For many in federal IT, the cloud remains hazy

Federal IT shops are still struggling to implement broad mobility, security and cloud services and solutions – and that's all after overcoming the multiple challenges of acquiring those kinds of technologies.

cloud concept with man in suit

Federal IT shops are still struggling to implement broad mobility, security and cloud services and solutions – and that's all after overcoming the multiple challenges of acquiring those kinds of technologies.

Those difficulties were apparent in remarks by a diverse panel of federal CIOs who spoke Aug. 7 at a Vienna, Va., conference about their experiences in contracting, implementing and managing mobile, security and cloud-based services.

Acquiring mobile and cloud technologies with contracts that have been written to rigid parameters is among DHS' biggest challenges, said Luke Berndt, program manager for DHS Science and Technology Directorate at a panel discussion hosted by immixGroup.

Because S&T does cutting-edge technological research and development for federal agencies, writing contracts with some flexibility and innovation for services and gear used in its work is difficult. "We can do broad agency announcements" that request information from industry," Berndt said, "but it's still a slog" because those broad announcements don't allow for some of the critical details.

While DHS uses broad government-wide contracting vehicles, it also works to develop more targeted contracts for research work..

Injecting innovation into procurement and contracting shouldn't be left to vendors, said Barry West, CIO at the Pension Benefit and Guaranty Corp., the independent federal agency that keeps a watch on U.S. pension plans.

West contended that innovative solutions for evolving, disruptive technologies such as mobile communications, cloud capabilities and cybersecurity at federal agencies are the responsibility of those agencies, not vendors. Agency leaders "need to work closely with their acquisition shops" to insure more-precisely drawn requests for proposals, he said. If an agency's leadership involves IT and the agency's business operations in developing and writing an RFP, the benefits show. "If it's done right, government knows what solutions it wants and can get it." That doesn't mean that industry should be left out, however.
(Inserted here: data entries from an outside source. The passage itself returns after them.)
First-principles data

1. tmm adsorbed on Ru(10-15), tmm: trimethylenemethane: RPBE//rev-vdW-DF2 (remark: the same calculation in rev-vdW-DF2 missed its lab check) formation energy relative to CH4(g) and H2(g) 3.45 eV
2. single Cl-for-O substitution in a low-density model of amorphous InGaZnO4 at 5.53 g/cm³, at an O site originally bonded to Zn at 2.07 Å, In at 2.09 Å, In at 2.15 Å, Zn at 2.17 Å, Fermi level at the conduction band minimum, against ½Cl2 and ½O2: HSE06 (relaxed in HSE06) (remark: a learned potential made the glass; not checked against measurements; one site in one model) formation energy in charge state +1 1.74 eV, formation energy in charge state -1 2.47 eV
3. cyclo-CCCH(O)CHCHCH adsorbed on Mo(321): rev-vdW-DF2 (remark: this method missed its lab check) formation energy relative to H2O(g), CH4(g) and H2(g) 4.21 eV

HSE06 run on substitutional carbon complex at sites B(0,-1), B(0,0), B(1,0), N(-1,-2), N(0,-1) and N(0,-2) in hexagonal boron nitride finished: Huang-Rhys factor S = 2.33, Stark dipole = 12.4 D, triplet above the ground state = 1.35 eV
First-principles data

Compound; Symmetry; Functional; Remark; Highest optical phonon frequency at Γ [cm^-1]; measured
GdFeO3; #62; DFT-PBEsol; without LO-TO splitting; 558; highest zone-centre phonon 640.5 cm⁻¹ (powder, 80 K, Raman)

First-principles data

Within DFT-PBEsol, Sc2BiSbS4 [C2] (remark: doubtful: the cell and its end members may not have kept one structure) is found to have a mixing energy relative to ScBiS₂ and ScSbS₂ in the C2/c structure of -0.498 meV per atom.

Achieving a balanced, innovative mobility, cloud or security solution requires input from all sides, he said.

Despite the myriad difficult challenges presented by acquiring and deploying fast-moving technologies, federal agency CIOs should count themselves lucky. Things could be a lot worse. They could be working in the confusing world of a multinational security organization that deals with dozens of computing and networking languages, and with 28 separate governments that use two human languages to do business.

Curtis Levinson, U.S. cyber defense advisor to NATO, said the acquisition process at his organization can be "terribly, painfully long." The military alliance has 28 member states across North America and Europe that sometimes approach technology in 28 different ways, which can make coming up with uniform technological solutions across the organization difficult..

But European countries and NATO, he said, at least have  a common starting point for cloud services —one provided by the U.S. government. While panelists agreed that one of the central problems for federal agencies is the perceived lack of a common definition of evolving technologies like "the cloud," and "big data," Levinson pointed out that what constitutes the cloud has already been spelled out by the National Institute of Standards and Technology, which has a set of documents that essentially define the cloud and its parts. European governments are familiar with those documents, he said, but U.S. agencies aren't.